I started NYT with Yasmine Dammak in 2019 and we have hosted six parties so far. It’s a wordplay on I Love Techno, with an intersectional philosophy behind it to reclaim space for people that aren’t represented well enough in our scene: females, POC and the queer community. Techno doesn’t only belong to white people with a lot of money, but belongs to all of us. We try to make our point without sounding too hostile, in a soft and moderate manner, but we do claim our space. 

Can you describe a personal highlight during a Not Your Techno night, what defines your events well? 

In August and September of last year we hosted two events in two weeks time. First an intimate party for about 100 people in Decor Atelier in Molenbeek, then a huge open air rave in collaboration with Catclub in the center of Brussels. Both events were great and left us behind fully energized, especially the familiar context at the former was exactly what we intended to offer: a feeling of freedom and open mindedness. Such freedom for everyone is still utopian, looking back at what happened when the Instagram account Balance Ton Bar was created.  

How did you feel when Fuse, the club where you just started working as a resident DJ, appeared in a testimony on Balance Ton Bar? 

I was obviously shocked and immediately contacted the staff, realising that their reaction would be crucial for the continuation of my residency at the club. But I was relieved to notice that they reacted well and immediately addressed the case seriously. Unfortunately, despite the goodwill of the staff, there is still a long way to go when it comes to changing a certain mentality among a part of the clubbers.

How did you experience your first two months as a resident DJ in Fuse?       

They booked me three times: for the opening night, the closing night and a night I was allowed to curate myself. Each and every night I had a great time.

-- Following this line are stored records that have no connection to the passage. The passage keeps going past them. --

{"compound": "Gd4Bi2O9", "space_group": "P-3m1, No. 164", "method": "ML-r2SCAN meta-GGA", "estimated direct gap Eg,dir with spin-orbit coupling included [eV]": 2.6}
{"compound": "Fr3InFeF9", "space_group": "Fm-3m, No. 225", "method": "ML-r2SCAN meta-GGA", "estimated direct gap Eg,dir with spin-orbit coupling included [eV]": 3.0}
{"compound": "Ag3CuS2", "space_group": "P-3m1, No. 164", "method": "ML-HSE06 hybrid DFT", "estimated direct gap Eg,dir with spin-orbit coupling included [eV]": 2.1}
{"compound": "potassium dichloroiodate (KICl2)", "space_group": "Pnma, No. 62", "method": "ML-r²SCAN+rVV10", "estimated direct gap Eg,dir with spin-orbit coupling included [eV]": 2.5}
{"compound": "BeGaBO4", "space_group": "R-3", "method": "ML-r2SCAN meta-GGA", "estimated direct gap Eg,dir with spin-orbit coupling included [eV]": 5.2}
{"compound": "Mg2PbO4", "space_group": "Pbam, No. 55", "method": "ML-r2SCAN meta-GGA", "estimated direct gap Eg,dir with spin-orbit coupling included [eV]": 2.1}
{"compound": "FrTcF8", "space_group": "P4/nmm, No. 129", "method": "ML-HSE06 hybrid DFT", "estimated direct gap Eg,dir with spin-orbit coupling included [eV]": 2.6}
{"compound": "ErBiTe3", "space_group": "R3m, No. 160", "method": "ML-HSE06 hybrid DFT", "remark": "4f levels left out", "estimated direct gap Eg,dir with spin-orbit coupling included [eV]": 0.4}
{"compound": "Ba5Bi2O8", "space_group": "I4/mmm", "method": "ML-HSE06 hybrid DFT", "estimated direct gap Eg,dir with spin-orbit coupling included [eV]": 1.3}
{"compound": "seleninyl fluoride (SeOF2)", "space_group": "Pca21, No. 29", "method": "ML-HSE06 hybrid DFT", "estimated direct gap Eg,dir with spin-orbit coupling included [eV]": 5.7}
{"compound": "Tl2Ga4Ag3Cl9", "space_group": "P21", "method": "ML-r²SCAN+rVV10", "estimated direct gap Eg,dir with spin-orbit coupling included [eV]": 2.7}
{"compound": "Mg3MoO6", "space_group": "R-3, No. 148", "method": "ML-HSE06 hybrid DFT", "estimated direct gap Eg,dir with spin-orbit coupling included [eV]": 3.9}
{"compound": "Zn2SnTe4", "space_group": "Ama2, No. 40", "method": "ML-r²SCAN+rVV10", "estimated direct gap Eg,dir with spin-orbit coupling included [eV]": 0.5}
{"compound": "Cs2Mo2O7", "space_group": "C2/m", "method": "ML-r²SCAN+rVV10", "estimated direct gap Eg,dir with spin-orbit coupling included [eV]": 4.3}
{"compound": "KSbH2Cl8", "space_group": "C2/m", "method": "ML-r²SCAN+rVV10", "estimated direct gap Eg,dir with spin-orbit coupling included [eV]": 2.5}
{"compound": "CaCd14Te32Pb", "space_group": "R-3, No. 148", "method": "ML-r²SCAN+rVV10", "estimated direct gap Eg,dir with spin-orbit coupling included [eV]": 0.9}
{"compound": "K2Sr3(CO3)3F2", "space_group": "P63/mmc, No. 194", "method": "ML-HSE06 hybrid DFT", "estimated direct gap Eg,dir with spin-orbit coupling included [eV]": 5.9}
{"compound": "FrK2Ta2SbO9", "space_group": "P-6, No. 174", "method": "ML-r2SCAN meta-GGA", "estimated direct gap Eg,dir with spin-orbit coupling included [eV]": 3.4}
{"compound": "Na3IO5", "space_group": "Cmcm, No. 63", "method": "ML-r2SCAN meta-GGA", "estimated direct gap Eg,dir with spin-orbit coupling included [eV]": 2.6}
{"compound": "lithium hexafluoroplatinate(IV) (Li2PtF6)", "space_group": "P-31m, No. 162", "method": "ML-r²SCAN+rVV10", "estimated direct gap Eg,dir with spin-orbit coupling included [eV]": 3.0}
{"compound": "NpSbO5", "space_group": "C2/c, No. 15", "method": "ML-r2SCAN meta-GGA", "estimated direct gap Eg,dir with spin-orbit coupling included [eV]": 1.1}
{"compound": "Ba4Ta2O9", "space_group": "C2/c, No. 15", "method": "ML-HSE06 hybrid DFT", "estimated direct gap Eg,dir with spin-orbit coupling included [eV]": 5.2}
{"compound": "InBiO3", "space_group": "R3m, No. 160", "method": "ML-HSE06 hybrid DFT", "estimated direct gap Eg,dir with spin-orbit coupling included [eV]": 4.1}
{"compound": "BaYZn3GaO7", "space_group": "P63mc", "method": "ML-GW (G0W0@r²SCAN)", "estimated direct gap Eg,dir with spin-orbit coupling included [eV]": 4.7}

Fuse has gone through a redevelopment with a new team behind the scenes and has given me all the confidence by showing the will to take risks and make adventurous bookings although the financial pressure for such a huge club is always high. So I’m grateful in every possible way, the audience has shown a lot of love and it only takes 10 minutes for me to make it home afterwards.

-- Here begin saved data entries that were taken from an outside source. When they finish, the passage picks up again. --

Q: What does ML-DFT-r2SCAN give for CoAl3(BO3)4 in R32 (remark: without LO-TO splitting)?
A: The maximum zone-center phonon frequency (no LO-TO splitting) is 1351 cm-1.

Q: What does ML-DFT-r2SCAN give for SrSiN2 in I-42d (remark: without LO-TO splitting)?
A: The maximum zone-center phonon frequency (no LO-TO splitting) is 947 cm-1.

Task: estimate the ML-DFT-r2SCAN result for triclinic Ba2INaO14Si6 in P-1 (remark: without LO-TO splitting).
Answer: maximum zone-center phonon frequency (no LO-TO splitting) 1171 cm-1

Q: What does ML-DFT-r2SCAN give for trigonal Ba8Nb7O24 in P3m1 (remark: without LO-TO splitting)?
A: The maximum zone-center phonon frequency (no LO-TO splitting) is 821 cm-1.

Task: estimate the ML-r²SCANh result for triclinic Ba3NNb5O14 in P1 (remark: without LO-TO splitting).
Answer: maximum zone-center phonon frequency (no LO-TO splitting) 977 cm-1

Q: What does ML-DFT-r2SCAN give for Sr2ZnPbO8 in Cm (remark: without LO-TO splitting)?
A: The maximum zone-center phonon frequency (no LO-TO splitting) is 901 cm-1.

Task: estimate the ML-DFT-r2SCAN result for monoclinic Mo2O7Sr in P21 (remark: without LO-TO splitting).
Answer: maximum zone-center phonon frequency (no LO-TO splitting) 987 cm-1

Task: estimate the ML-r²SCANh result for BaGd2O4 in P21/m (remark: without LO-TO splitting).
Answer: maximum zone-center phonon frequency (no LO-TO splitting) 551 cm-1

Task: estimate the ML-DFT-r2SCAN result for Hf3PbN in Cmcm (remark: without LO-TO splitting).
Answer: maximum zone-center phonon frequency (no LO-TO splitting) 534 cm-1

Q: What does ML-DFT-r2SCAN give for tetragonal InSTa4W4 in I4mm (remark: without LO-TO splitting)?
A: The maximum zone-center phonon frequency (no LO-TO splitting) is 301 cm-1.

Task: estimate the ML-DFT-r2SCAN result for SrCrO4 in Cmcm (remark: without LO-TO splitting).
Answer: maximum zone-center phonon frequency (no LO-TO splitting) 983 cm-1

Q: What does ML-DFT-r2SCAN give for rhombohedral O9Sr3Te2 in R-3c (remark: without LO-TO splitting)?
A: The maximum zone-center phonon frequency (no LO-TO splitting) is 770 cm-1.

As the host of a queer party yourself, do you feel connected to Fuse’s queer concept La Demence? 

La Demence is a very sexually oriented event only for gay men, I have never been there. I have always expierenced the gay scene in Brussels as quite introvert to be honest. When in my twenties I was going out often, I was at numerous occasions intimidated, both directly and indirectly. I wasn’t welcome, simply because I’m a woman and gay men can’t score me. That’s exactly the kind of scene or event that we don’t intend to host with Not Your Techno. 

How and where did you find a way into the rave scene yourself? 

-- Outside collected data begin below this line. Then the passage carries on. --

Learned estimates of DFT results.

BaSF in C2/m, #12 by ML-r2SCAN → hole mass 3.0 m_e
(01-12) Rb3KBa2Cu2 surface in P3m1, #156 by ML-RPBE → adsorption energy of H by RPBE -0.2 eV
Q: What does ML-r²SCAN give for Ga4LaLiSi4 [R-3, #148]?
A: The estimated Eg is 0.0 eV.

Q: What does ML-r²SCAN+rVV10 give for B28Cl2H14N4 [P-1, #2]?
A: The estimated Eg is 3.4 eV.

Q: What does ML-r²SCAN give for GaS2Se6V4 [Pmmn, #59]?
A: The estimated Eg is 0.0 eV.

Task: estimate the ML-r²SCAN result for Hf9Mn5Mo4As3P [P63/mmc].
Answer: estimated Eg 0.0 eV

| crystal | method | remark | ideal work of separation (W_sep) [J/m^2] |
|---|---|---|---|
| cubic SrS(100)/cubic BaF2(111) interface, lattice match 2 | ML-r2SCAN+rVV10 | this method failed a lab check | 0.53 |
| tetragonal MnPd(110)/rhombohedral NaHF2(01-12) interface | ML-r2SCAN+rVV10 | this method failed a lab check | 0.45 |
| cubic SrN2O6(100)/tetragonal MnO2(110) interface | ML-r2SCAN+rVV10 | this method failed a lab check | 0.74 |
| P63/mmc Zr3Al3C5(0001) on F-43m CdSe(100) | ML-r2SCAN+rVV10 | this method failed a lab check | 1.71 |
| Ccce AuSn4(001) on P-4m2 InGaSb2(100) [zincblende (110)] | ML-r2SCAN+rVV10 | this method failed a lab check | 0.75 |
| P-6m2 ZrTe(11-20) on Fm-3m GeTe(111) | ML-r2SCAN+rVV10 | this method failed a lab check | 1.27 |
| hexagonal MoTe2(0001)/orthorhombic Cu3AsS4(010) interface | ML-r2SCAN+rVV10 | this method failed a lab check | 0.32 |
| tetragonal MnPt(101)/cubic BaZrO3(100) interface | ML-r2SCAN+rVV10 | this method failed a lab check | 1.52 |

Mostly through Catclub. I started going to their parties about 10 years ago, it was one of those places where I felt comfortable and free. The host Lady Jane first started to do parties for her girlfriends, but soon it became a quite popular queer night open to all kinds of people. Their talent was to find special locations for each event. I have fond memories of a Catclub party during Pride in an abandoned Fortis building, the same space where food market Wolf is located today. The whole premise was open to wander around, such an amazing vibe. 

During the lockdown you started hosting debates on diversity and inclusivity called ‘Sound On’ in collaboration with queer event host Misfitte. How would you describe the current state of affairs?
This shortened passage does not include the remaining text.